• _Given text_
****************************************

She now works as a product marketing manager at Vallen Distribution Inc. in Belmont, North Carolina.

“Vallen is a leading provider of indirect industrial supplies, which are all the materials that manufacturing plants need to function,” she said. “I just came from BMW yesterday. BMW makes cars. To make cars, people need gloves. BMW makes cars, but they don’t make gloves. We work with vendors. Our company facilitates that from a service perspective.”

Messiah prepared her

She came to Messiah as an international student from the Democratic Republic of Congo whose family had recently moved to Pennsylvania. An international business major with a minor in French, she was one of the first students to participate in the International Business Institute program.

That gave me a sense of what the international market was like,” she said. “You have that perspective of how business works in the U.S., but you get a different perspective in Europe. IBI gives you that different worldview.

Called to business

Luko credits her Messiah professors with investing in the international students on campus, and the care her teachers showed informs the work she does now. They didn’t just tell her she mattered, they showed her. As a result, she lives out that relationship-building work ethnic in her interactions with vendors.

“Think of how many manufacturing plants we have across the U.S. I can’t go to every single one,” she explained. “It’s my job to connect with vendors. I work with the salespeople who work with the end users. That’s how you make relationships.”

She says her Messiah experience also helped her navigate the corporate world from a Christian perspective. “I’m not a missionary, but I’m called to the business world. I take my faith with me, and people see something different in me. I have that faith-based mindset to ask, ‘This is business, but, ethically, is this right?’”

****************************************

• _What you need to do_
List every city, state, country and continent that the text about Luko and Messiah mentions by name, giving each one once.

• _Data shown_
****************************************

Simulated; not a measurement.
{"formula": "C16H10ClN3O2Zn", "space_group": "P2_1/m", "property": "orbital make-up of the electronic states", "method": {"name": "r²SCAN+rVV10, with Löwdin's projections of the states", "program": "our DFT code", "known_error": "In our tests on 61 crystals, our DFT code and VASP agreed within 0.05 eV on a centre and 1 point on a share nine times in ten, but another choice of orbitals often changes a share by 10 to 60% of itself, and typically moves a centre by 0.1 eV, or by 0.3 for an early metal's d and 0.7 for a metal's p."}, "notes": ["Our DFT code projects the states on free atoms' orbitals, made orthogonal by Löwdin's method, and our own script averages over energy, so counts and shares are approximate.", "A shell's centre is the mean energy of the middle 80% of its filled states, over all its element's atoms, and its marks are the means around their 10% and 90% points. Its count includes its share of the bonds, so a formally empty shell has one too.", "In our tests against measurement (in arXiv:1505.05245 and arXiv:2007.11150), r²SCAN put the d states of Zn and Cd 1.6 to 3.2 eV too high.", "Energies are from the valence-band top, and states are counted down to −12 eV, or −17 for Zn 3d. A shell may have gaps between its marks, so its centre is a mean and needn't be a level. Weight in a distant band can pull a mark far out, and the centre too.", "The shares of the highest filled and the lowest empty state are means over any states that are degenerate with them. Those within 0.3 eV can differ, since a flatter band nearby can outweigh that state.", "The rest of the states lies in shells that aren't named, such as most elements' outer s, or in no orbital, as between the atoms. Most metals' empty p shells aren't projected on, so their neighbours' counts and shares take in part of that weight.", "The remaining notes are on the crystal's structure and ground state.", "The gap in r²SCAN+rVV10 is typically 20 to 30% too narrow, by our tests."], "caution": "Some of these results are doubtful; see the notes after them.", "values": {"filled_shells": {"Zn 3d": {"electrons_per_atom": 10.0, "centre_eV": -4.83, "lower_mark_eV": -5.6, "upper_mark_eV": -3.4}, "C 2p": {"electrons_per_atom": 2.7, "centre_eV": -5.1, "lower_mark_eV": -10.1, "upper_mark_eV": -1.3}, "O 2p": {"electrons_per_atom": 4.8, "centre_eV": -3.05, "lower_mark_eV": -6.8, "upper_mark_eV": -0.5}, "N 2p": {"electrons_per_atom": 3.6, "centre_eV": -4.27, "lower_mark_eV": -9.7, "upper_mark_eV": -0.8}, "H 1s": {"electrons_per_atom": 0.7, "centre_eV": -6.0, "lower_mark_eV": -10.2, "upper_mark_eV": -3.2}, "Cl 3p": {"electrons_per_atom": 5.7, "centre_eV": -1.11, "lower_mark_eV": -3.2, "upper_mark_eV": -0.7}}, "shares_within_0.3_eV_of_the_valence_band_top_percent": {"C 2p": 88, "O 2p": 5, "Cl 3p": 4, "N 2p": 2, "the rest": 1}, "shares_within_0.3_eV_of_the_conduction_band_bottom_percent": {"C 2p": 68, "N 2p": 22, "O 2p": 6, "the rest": 4}, "shares_of_the_highest_filled_state_percent": {"C 2p": 93, "Cl 3p": 3, "N 2p": 3, "the rest": 1}, "shares_of_the_lowest_empty_state_percent": {"C 2p": 63, "N 2p": 24, "O 2p": 7, "the rest": 4}}, "structure": {"cell": {"a": 6.27, "b": 13.008, "c": 8.235, "beta": 102.86}, "sites": [["Zn", "2e", 0.2099, 0.25, 0.2537], ["C", "2e", 0.4534, 0.25, 0.0459], ["C", "2e", 0.6283, 0.25, 0.9487], ["C", "4f", 0.0173, 0.567, 0.2294], ["C", "4f", 0.1099, 0.029, 0.2172], ["C", "4f", 0.1167, 0.6612, 0.1786], ["C", "4f", 0.1491, 0.6106, 0.6701], ["C", "4f", 0.1708, 0.0717, 0.7062], ["C", "4f", 0.2535, 0.5183, 0.6557], ["C", "4f", 0.2865, 0.6579, 0.0939], ["O", "4f", 0.384, 0.1657, 0.0888], ["N", "2e", 0.9656, 0.25, 0.7812], ["N", "4f", 0.029, 0.1167, 0.2655], ["H", "4f", 0.2118, 0.6806, 0.6279], ["H", "4f", 0.2469, 0.1451, 0.6937], ["H", "4f", 0.2543, 0.0383, 0.1678], ["H", "4f", 0.3513, 0.5865, 0.0576], ["H", "4f", 0.398, 0.5186, 0.6041], ["Cl", "2e", 0.4614, 0.25, 0.4959]], "relaxed_in": "r²SCAN+rVV10", "starting_structure": "a measured one from the Crystallography Open Database"}, "ground_state": {"method": "r²SCAN+rVV10", "program": "our DFT code", "energy_above_hull_meV_per_atom": 216, "magnetic_order": "none"}, "notes_on_the_results": {"notes": ["What a shell has below the lowest energy that is counted, as in the 2s bands of N, O and F, is left out, so its count can be short. That limit may run through a band here, so the marks and centres of C 2p and H 1s may depend on it.", "The remaining notes are on the crystal's structure and ground state.", "Its volume ends 5% smaller than in the measured structure from which it began. The calculation leaves out thermal and zero-point expansion."]}, "run_times": {"this_property": ["Our DFT code, r²SCAN+rVV10 single point with density of states (66 atoms, 36 k-points, 315-point k-mesh for the density of states): 1.9 min on 16 vCPUs (AMD EPYC)."]}}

****************************************

• _Answer area_
- Belmont
- North Carolina
- Democratic Republic of Congo
- Pennsylvania
- U.S.
- Europe